For a real potential, of course, there will be a term in $x^4$ that kicks in way before the system sees the hill. Thus, after the harmonic oscillator, the next class of models that really capture the type of back-and-forth behaviour one is trying to model, for all amplitudes and all driving forces, is of the form $$V(x)=\frac12 k_2 x^2+\frac13 k_3 x^3+\frac14 k_4 x^4.$$ This succeeds in fixing the problems with a pure $x^3$ perturbation, but in solving those problems we have made the model quite a bit more complicated than we were really hoping for.

(For instance, we now have two dimensional constants, the lengths $k_2/k_3$ and $k_3/k_4$, instead of just one, and the interplay between those two will affect the behaviour. For example, if $k_3^2>\frac92k_2k_4$ the potential develops a second dip, which you don't really want.)

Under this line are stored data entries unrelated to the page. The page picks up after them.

First-principles data

- orthorhombic Ti3Mo2WGe2Si (Amm2, no. 38): HSE06 hybrid DFT volume 15.3 Å³ per atom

crystal & space group & theory & PBEsol coefficient of linear thermal expansion (CLTE) at 300 K, averaged over the three axes [10⁻⁶/K] & mean linear CTE (300–1000 K, PBEsol) [10⁻⁶/K] & Grüneisen γ (PBEsol, 300 K) & thermal pressure coefficient αK_T at 300 K (PBEsol) [MPa/K] \\
\hline
ZnP2 & #33 & PBEsol, quasi-harmonic to first order & 6.7 & 7.7 & 0.84 & 1.53 \\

Calculated properties

## In2Sc3LuN6 [P3m1]
DFT (PBEsol) results
mean electron mass: 0.32 m_e

## RhCuNb2 [C2/m]
vdW-DF3-opt2 results
volume: 15.1 Å³/atom

## GaSi5 [P-3m1]
DFT (r2SCAN) results
energy of formation: 0.65 eV/atom

## CdSiN2 [I-42d], pressure: 10 GPa
HSE06+BSE results
refractive index at 589 nm with excitons: 2.333

## Tb2B [R-3m]
DFT (PBEsol) results
volume: 23.3 Å³/atom

## ZnPt2Ir [P4/mmm]
DFT (r2SCAN) results
density of states within about 0.2 eV of the Fermi level: 0.699 states/eV per atom
mean Fermi velocity: 4.889 10⁵ m/s
Drude plasma energy (mean over directions): 6.512 eV
Drude plasma energy (in the basal plane): 6.513 eV
Drude plasma energy (along c): 6.508 eV
resistivity times mean free path, ρλ (mean over directions): 7.323 10⁻¹⁶ Ω m²

## In4AuPd2 [C2/m], +4.5% [010]/[001] shear strain
hybrid DFT (HSE06) results
density of states within about 0.2 eV of the Fermi level: 0.346 states/eV per atom
energy relative to the unstrained cell: 5.207 meV/atom
shear stress: 1.548 GPa

## CoRh3Si8 [P422]
SevenNet-l3i5 (machine-learned potential) results
energy of formation: -0.44 eV/atom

DFT results

crystal & symmetry & case & method & calculated width of the largest electronic gap close to EF [eV] & calculated ε(lowest unoccupied) − ε(highest occupied) [eV] & measured \\
\hline
Cu2CdSiS4 & Pmn21 & Ca substituting for Cd, 1 in 4 & DD-r2SCANH & 2.649 & 2.649 & undoped Cu2CdSiS4 (Pmn21): optical gap = 2.52 eV (at an unstated temperature, by diffuse reflectance spectroscopy) \\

Thus, I think the useful classification is

The Duffing potential, $V(x)=\frac12 k_2 x^2+\frac14 k_4 x^4$, is the simplest potential which generalizes the harmonic oscillator to the anharmonic case while avoiding runaway solutions for all starting positions.

That said, if you start generalizing this model, your first step should be to put the cubic term back in. Even then, the requirement that $k_3^2$ be bounded by $k_4$ means that the cubic term must be a perturbation on top of the quartic behaviour, instead of the other way around.


There is an additional physical reason why odd-order perturbations to the potential are not very common, and it is due to the type of symmetry - or lack thereof - your system has. Specifically, even-order terms in the potential are symmetric around the equilibrium point, but including odd-order terms will make for a lopsided potential that's not symmetric any more.

For all oscillating systems, if you drive them hard enough they will become anharmonic. However, for odd-order nonlinearities to come into play, the system itself needs to be asymmetric, and that need not be the case. Indeed, depending on the setting, it can be quite hard to make a system that's asymmetric enough for those effects to be noticeable.

A good example of this is in nonlinear optics, where the relevant perturbation expansion is that of the polarization's response to the driving electric field: $$P=\chi E+\chi^{(2)}E^2+\chi^{(3)}E^3+\cdots,$$ ignoring the vector/tensor character of these quantities. It generally requires pretty high intensities to drive materials into those regimes, so using $\chi^{(2)}$ nonlinearities seems a lot better than using $\chi^{(3)}$ ones. However, for most materials, the $\chi^{(2)}$ susceptibility is zero because of symmetry considerations: the medium needs to be asymmetric on the scale of a few atoms. This is possible, for example, in non-centrosymmetric crystals, but without such a material you can't do any three-wave mixing process, which rules out second-harmonic generation, sum- and difference-frequency generation, optical parametric amplification, and a host of other toolkit essentials.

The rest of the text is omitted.